▸ **TASK ITEM**: Copy the lines below verbatim. Begin with the first and end with the line containing "A: The mean atomic volume is 26 A^3/atom.".

[Opening LISTED RECORDS section]

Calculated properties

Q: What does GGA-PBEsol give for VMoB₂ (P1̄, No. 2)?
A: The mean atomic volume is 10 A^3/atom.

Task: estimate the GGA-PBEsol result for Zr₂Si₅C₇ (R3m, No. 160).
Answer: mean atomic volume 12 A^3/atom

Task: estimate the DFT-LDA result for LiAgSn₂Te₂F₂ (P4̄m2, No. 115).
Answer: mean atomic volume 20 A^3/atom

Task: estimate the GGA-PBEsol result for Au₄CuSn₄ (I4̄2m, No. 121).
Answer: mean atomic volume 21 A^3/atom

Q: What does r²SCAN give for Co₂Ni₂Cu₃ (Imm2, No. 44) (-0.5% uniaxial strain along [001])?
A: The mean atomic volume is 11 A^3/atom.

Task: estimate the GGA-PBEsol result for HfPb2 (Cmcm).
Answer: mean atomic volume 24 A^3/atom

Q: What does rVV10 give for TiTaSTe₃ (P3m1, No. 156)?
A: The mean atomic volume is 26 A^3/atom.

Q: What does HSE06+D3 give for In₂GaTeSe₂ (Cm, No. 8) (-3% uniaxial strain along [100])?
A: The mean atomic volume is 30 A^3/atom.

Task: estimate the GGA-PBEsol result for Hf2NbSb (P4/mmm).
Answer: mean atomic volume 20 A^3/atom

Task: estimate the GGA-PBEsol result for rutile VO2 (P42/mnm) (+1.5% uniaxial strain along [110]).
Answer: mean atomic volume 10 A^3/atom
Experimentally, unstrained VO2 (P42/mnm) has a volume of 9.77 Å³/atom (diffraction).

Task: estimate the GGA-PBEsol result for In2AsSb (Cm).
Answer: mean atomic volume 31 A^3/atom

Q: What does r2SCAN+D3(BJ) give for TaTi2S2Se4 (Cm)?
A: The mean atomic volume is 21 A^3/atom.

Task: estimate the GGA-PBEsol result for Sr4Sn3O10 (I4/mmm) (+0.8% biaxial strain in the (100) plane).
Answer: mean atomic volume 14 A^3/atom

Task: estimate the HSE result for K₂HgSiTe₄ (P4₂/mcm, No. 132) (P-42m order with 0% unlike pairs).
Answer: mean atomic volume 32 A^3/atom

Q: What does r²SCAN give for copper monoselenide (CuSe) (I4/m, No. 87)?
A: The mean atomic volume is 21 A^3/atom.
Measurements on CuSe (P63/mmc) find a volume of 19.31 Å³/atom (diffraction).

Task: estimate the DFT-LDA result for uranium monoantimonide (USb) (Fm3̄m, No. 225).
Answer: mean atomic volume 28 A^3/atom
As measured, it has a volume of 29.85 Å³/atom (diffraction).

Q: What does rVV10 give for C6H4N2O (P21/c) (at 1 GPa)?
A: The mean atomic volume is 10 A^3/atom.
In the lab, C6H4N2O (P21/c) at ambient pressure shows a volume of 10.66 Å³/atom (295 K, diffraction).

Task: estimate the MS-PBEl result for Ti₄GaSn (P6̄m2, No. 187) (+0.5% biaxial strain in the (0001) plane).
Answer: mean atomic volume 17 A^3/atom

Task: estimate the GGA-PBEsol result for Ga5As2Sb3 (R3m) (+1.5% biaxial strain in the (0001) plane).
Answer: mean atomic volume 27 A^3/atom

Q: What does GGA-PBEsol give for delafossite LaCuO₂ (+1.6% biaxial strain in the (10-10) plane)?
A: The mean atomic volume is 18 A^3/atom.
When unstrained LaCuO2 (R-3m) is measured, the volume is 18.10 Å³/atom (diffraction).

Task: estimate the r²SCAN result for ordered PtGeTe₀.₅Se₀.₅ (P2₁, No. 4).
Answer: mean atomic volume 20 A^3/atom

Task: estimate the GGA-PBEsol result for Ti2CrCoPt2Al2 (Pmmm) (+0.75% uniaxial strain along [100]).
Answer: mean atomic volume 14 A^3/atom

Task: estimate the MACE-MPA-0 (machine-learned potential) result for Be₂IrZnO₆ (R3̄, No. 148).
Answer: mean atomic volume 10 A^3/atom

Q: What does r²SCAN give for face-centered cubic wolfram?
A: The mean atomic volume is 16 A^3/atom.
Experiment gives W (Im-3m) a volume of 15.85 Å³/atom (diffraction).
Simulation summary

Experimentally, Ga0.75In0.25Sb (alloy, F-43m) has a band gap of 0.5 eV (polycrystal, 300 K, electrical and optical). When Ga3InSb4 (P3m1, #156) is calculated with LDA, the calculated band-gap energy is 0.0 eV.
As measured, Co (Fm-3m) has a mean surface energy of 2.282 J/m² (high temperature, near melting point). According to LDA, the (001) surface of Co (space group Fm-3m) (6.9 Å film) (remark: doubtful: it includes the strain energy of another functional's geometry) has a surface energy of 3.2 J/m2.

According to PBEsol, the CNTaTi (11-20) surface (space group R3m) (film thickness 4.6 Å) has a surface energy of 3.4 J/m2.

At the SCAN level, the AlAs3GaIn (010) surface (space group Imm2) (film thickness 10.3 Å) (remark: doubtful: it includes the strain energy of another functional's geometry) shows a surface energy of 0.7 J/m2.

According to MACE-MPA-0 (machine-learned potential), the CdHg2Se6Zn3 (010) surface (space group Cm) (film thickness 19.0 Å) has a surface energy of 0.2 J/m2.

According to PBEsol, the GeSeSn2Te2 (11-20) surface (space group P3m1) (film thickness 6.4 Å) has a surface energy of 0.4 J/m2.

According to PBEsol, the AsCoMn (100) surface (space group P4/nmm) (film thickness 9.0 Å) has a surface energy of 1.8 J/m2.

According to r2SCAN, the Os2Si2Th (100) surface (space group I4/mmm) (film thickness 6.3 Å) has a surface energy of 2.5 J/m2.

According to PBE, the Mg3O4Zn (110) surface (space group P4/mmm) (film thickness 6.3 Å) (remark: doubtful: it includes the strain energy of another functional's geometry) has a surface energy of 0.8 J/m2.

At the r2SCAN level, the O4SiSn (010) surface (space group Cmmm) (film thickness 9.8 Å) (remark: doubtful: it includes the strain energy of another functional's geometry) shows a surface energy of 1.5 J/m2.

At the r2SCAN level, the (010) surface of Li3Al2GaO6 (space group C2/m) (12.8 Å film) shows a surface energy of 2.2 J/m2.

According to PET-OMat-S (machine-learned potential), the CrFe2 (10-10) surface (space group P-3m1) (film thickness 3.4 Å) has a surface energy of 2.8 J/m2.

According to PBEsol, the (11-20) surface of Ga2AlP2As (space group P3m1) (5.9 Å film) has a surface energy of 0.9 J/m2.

[Closing LISTED RECORDS section]

▸ **SOLUTION**:
Calculated properties

Q: What does GGA-PBEsol give for VMoB₂ (P1̄, No. 2)?
A: The mean atomic volume is 10 A^3/atom.

Task: estimate the GGA-PBEsol result for Zr₂Si₅C₇ (R3m, No. 160).
Answer: mean atomic volume 12 A^3/atom

Task: estimate the DFT-LDA result for LiAgSn₂Te₂F₂ (P4̄m2, No. 115).
Answer: mean atomic volume 20 A^3/atom

Task: estimate the GGA-PBEsol result for Au₄CuSn₄ (I4̄2m, No. 121).
Answer: mean atomic volume 21 A^3/atom

Q: What does r²SCAN give for Co₂Ni₂Cu₃ (Imm2, No. 44) (-0.5% uniaxial strain along [001])?
A: The mean atomic volume is 11 A^3/atom.

Task: estimate the GGA-PBEsol result for HfPb2 (Cmcm).
Answer: mean atomic volume 24 A^3/atom

Q: What does rVV10 give for TiTaSTe₃ (P3m1, No. 156)?
A: The mean atomic volume is 26 A^3/atom.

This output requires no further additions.